* _Reading passage_
Dear Fiona Legg and Yukiko Fukasaku,
the Alfred Wegener Institute for Polar and Marine Research, Germany received the draft OECD Recommendation for data access and would like to comment on it. AWI is operating a World Data Center, representing a part of the scientific community handling geo-spatial data.
A 50-year-transition from printed data to electronic holdings and the related technology has now reached a status, that nearly any amount of data can be archived in direct access through the Internet and thus the OECD Recommendation appears at the right time. The answer to the first question about the usefulness of the recommendation is clearly ‚yes‘. It is not just useful - there is now an urgent need for such a recommendation.
Answering the question which points are not clear, I would like to focus on the introduction. Quotation: ‚...growing quantities of data are collected...‘ gives the impression, that the data are ‚there‘. In fact data are mostly not archived, described and provided in a sustainable way. We have detailed insights into the world of geo-spatial data only, but due to the fact, that the problem seems to be a principle one, it might be similar with the other major research fields: at this time, we are loosing daily a significant part of our scientific cultural heritage, especially concerning data from public funding. Depending on the scientific field, up to 90 percent of the data get lost because it is not archived in a sustainable way in established systems or centers. The introduction should point out this major problem very clearly.
There is also a suggestion to add an other point to the ‚opportunities and benefits‘: - added scientific value through standardized integration
To avoid any further discussions about how to ‚acknowledge‘ a data provider, the citation in its well defined and established bibliographic sense should be recommended also for data. As part of the citation, data providers should also make use of a persistent identification for a long-term reliable access (as already established for 20 Million publications).
Further on it should be recommended to distribute the information about data holdings (metadata) as far as possible to search engines, portals and library catalogs. (The technology and standards are there). The recommendation 'not data without metadata' should include also 'no metadata without data'. (There are a lot of metadata systems on the Internet, not pointing to the real data and thus are useless.)
It is also our impression, that the OECD Recommendations should be more ‚condensed‘.
If dealing with data from 'public funding' all members of the science process are responsible. The recommendations should make clear, that in particular those giving the public money, i.e. the funding organizations, need to 'convince' their 'customers' to include a well established data policy, defining the data flow, final library and ressources, necessary to do a proper data archiving. This in most of the OECD member countries is still absent.
I understand, that recommendations from the OECD must be very general. But from our experience and view on data, some very specific recommendations have already been discussed in the scientific community and should now be implemented stepwise. We add those points for you as background information. Perhaps you find a way to add parts of it ‚in between the lines‘.
- Give credit to the data provider by establishing the data citation and the data publication similar to the one used in the conventional publication process.
- Establish a peer-review for data publications to increase acceptance and trust in its content also adding an impact factor for the data provider.
- Transfer the status of data centers to a status similiar to the one of libraries by assuring a well defined policy in organization, duties and responsibilities and a commitment on long-term access.
- Establish Open Access for data (similar to publications) as integral and mandatory part of any research project.
With best regards hg

* _Problem_
Explain why, according to the letter on the OECD Recommendation, up to 90 percent of the data get lost in some scientific fields. Use one sentence.

* _Input data_
Calculated properties

normal Si-Si bond close to the Si(001)/SiO2 interface in model 3, 1.5 Å into the Si from interface 1, at a site bonded to 1 O + 3 Si | TASK (remark: one site in one model; shallow levels aren't counted) | stable charge state throughout the Si band gap: 0.00 e
pristine W(110), reaction Ru(EtCp)2 → C14H17Ru* + H* (by C-H scission; Ru(EtCp)2 = bis(ethylcyclopentadienyl)ruthenium) at a full inhibitor layer of butanal (bound by butanal → C4H7O* + ½ H2; 4.0 per nm²), 1.48 nm² cell | r2SCAN+rVV10 (remark: not checked against measurements) | transition-state energy referenced to the reactants at infinite separation: 1.51 eV | Ea from the adsorbed state: 2.19 eV | shift of the transition-state energy by the inhibitor, inhibited less uninhibited surface, each at its best site: 5.54 eV | energy of the adsorbed products relative to the separated reactants: 0.68 eV
wurtzite GaN with Zn on 8.33% of the cation sites and Nb on 4.17% of the cation sites, stress-free, one quasi-random Ga42Zn4Nb2N48 cell, lowest unconstrained path found for polarization reversal in 48 formula units | HSE06 on r2SCAN+rVV10 geometries | calculated bandgap (at the transition state): 2.96 eV
OH-terminated α-cristobalite SiO2(101), 4.9 single SiOH/nm², reaction O-H* + SiMe3Cl + MeNH2 → O-SiMe3* + MeNH2·HCl (first ligand exchange), 1.63 nm² cell | r2SCAN+rVV10 (remark: this method missed its lab check on barriers) | activation barrier from the adsorbed state: 0.77 eV | apparent barrier referenced to separated reactants: -0.67 eV | energy barrier of the reverse surface reaction, from adsorbed products: 1.62 eV | energetic span of the reaction path, desorption included (largest rise from any state to a later one): 1.45 eV
MoOI surface species on tetragonal MoSi2(110) with Mo and Si in the outermost layer | rev-vdW-DF2 (remark: this method missed its lab check) | adsorption energy E_ads (negative = bound): -5.66 eV | energy of formation from Mo(s), HI(g), H2O(g) and H2(g): -2.23 eV
the reaction MoO(OH)* → MoO* + OH* on Mo/N-terminated β-Mo2N(001) | harmonic transition-state theory on r2SCAN+rVV10//rev-vdW-DF2 (remark: the same calculation in rev-vdW-DF2 missed its lab check on barriers) | log10 k_fwd (s⁻¹) at 200 °C: -3.7 | log10 k_fwd (s⁻¹) at 300 °C: -0.8 | log10 k_fwd (s⁻¹) at 400 °C: 1.2 | log₁₀(k_−1/s⁻¹), reverse step, per site with θ = 1 for each reacting adsorbate, T = 300 °C: 12.0
amorphous SiOCN network in which 11% of the atoms are hydrogen (simulation cell Si40O40N18C10H14), one Ar atom, at one cell's lowest site, centred 2.91 Å from the nearest atom of the undisturbed glass, closest contact Ar to H 2.90 Å, at rest | r2SCAN+rVV10 (remark: the glass is a bond-switching model) | QTAIM charge of Ar: -0.01 e | largest shift in position of a host atom: 0.03 Å | glass-network distortion energy ΔE_dist: 0.00 eV
SiBr4 adsorbed on the clean Ir(111) surface, coverage 0.98 per nm², intact | rev-vdW-DF2 (remark: at best metastable, as a reacted form is lower in r2SCAN+rVV10) | min. d(Si–Ir), adsorbate Si to surface Ir: 2.37 Å
adsorbed CCHCHC(C)C on Ru(10-15) | optB88-vdW//rev-vdW-DF2 (remark: the same calculation in rev-vdW-DF2 missed its lab check) | E_f (vs. CH4(g), H2(g)): 6.50 eV
one N atom replacing one O atom in amorphous In-Ga-Zn oxide (In:Ga:Zn atomic ratio 4:1:1), at an O site originally bonded to In at 2.07 Å, In at 2.10 Å, In at 2.23 Å | hybrid DFT (HSE06) (remark: a learned potential made the glass; not checked against measurements, and a related check on crystals missed; a single hole may be bound too weakly; one site in one model) | E_CBM - E(+/0): -0.21 eV | E_CBM - E(0/-): 0.32 eV | E(+/0) - E_VBM: 2.36 eV | E(0/-) - E_VBM: 1.83 eV
aqueous YCl2(H2O)-OY(OH)2(H2O) + F⁻ reaction (Y–O cleavage, Y2O3 cluster model), 3 further explicit waters, etchant at 1 mol/L, an alternative to the lowest path found, a path on which the metal first binds the new group | ωB97M-V/SMD//B3LYP-D4 (remark: this method missed its lab check; the metal has fewer neighbors than in many solids, so may react far more easily than its film; the metal may hold too few waters; ωB97M-V's barriers on metals are below measured ones; forms with a further bridge, which can be much lower, were left out) | ΔG‡ at 25 °C (maximum rise in G from the reactants or any prior minimum): 53.4 kJ mol⁻¹
a-InGaZnO4 (cooling rate 3 K/ps), O atom (bonded to 2 In and 1 Ga; 3.39 Å from the defect) at interstitial H (charge -1; as H on metal; nearest metals Zn at 1.7 Å, Ga at 1.8 Å, Ga at 3.0 Å, Zn at 3.3 Å and Ga at 3.3 Å) | HSE06 on r2SCAN geometries (remark: such values missed their lab check; a learned potential made the glass; usually not the lowest form at this charge; includes a lasting rearrangement of the glass) | ¹⁷O NMR quadrupolar coupling parameter C_Q: 3.95 MHz
Si in place of one Mo atom in the top plane of the Mo(100) surface | RPBE on rescaled rev-vdW-DF2 geometries (remark: the same calculation in rev-vdW-DF2 missed its lab check on pure metals) | E_sub (Si replacing Mo, solid Si and Mo as references): -1.56 eV | solute segregation energy (zero at the corresponding site 4.6 Å deep, negative where this site is more stable): -1.49 eV
Cl2 adsorption on Si(100)-2×1 with a single Cl on each atom of every dimer, coverage 0.85 per nm², reacted: split into 2 × Cl (on Si), 1 Cl-Cl bond opened | RPBE-D3//r2SCAN+rVV10 (remark: not checked against measurements; other products may be lower) | reaction energy for chemisorption from the gas, with reaction at the surface (negative = exothermic): -1.04 eV
aqueous-phase Si–N bond breaking by H3PO4 in silicon nitride modeled by the Si(NH2)2(OH)-NHSiH3 cluster, 3 further explicit waters, etchant at 1 mol/L, an alternative to the lowest path found, associative path | DLPNO-CCSD(T)/CBS//B3LYP-D4 plus ωB97M-V/SMD solvation (remark: this method missed its lab check; ωB97M-V's Si-N barriers are far below those from measured etch rates) | ΔG‡ at 25 °C (maximum rise in G from the reactants or any prior minimum): 70.3 kJ mol⁻¹
the reaction Ti(N(CH3)2)2* → Ti(N(CH3)2)* + N(CH3)2* on Al-terminated γ-TiAl(110) | RPBE//rev-vdW-DF2 (remark: this method puts whole depositions too far uphill; may include the slab's own magnetism) | ΔE_rxn (species adsorbed separately): 0.71 eV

* _Output below_
The data get lost because they are not archived in a sustainable way in established systems or centers.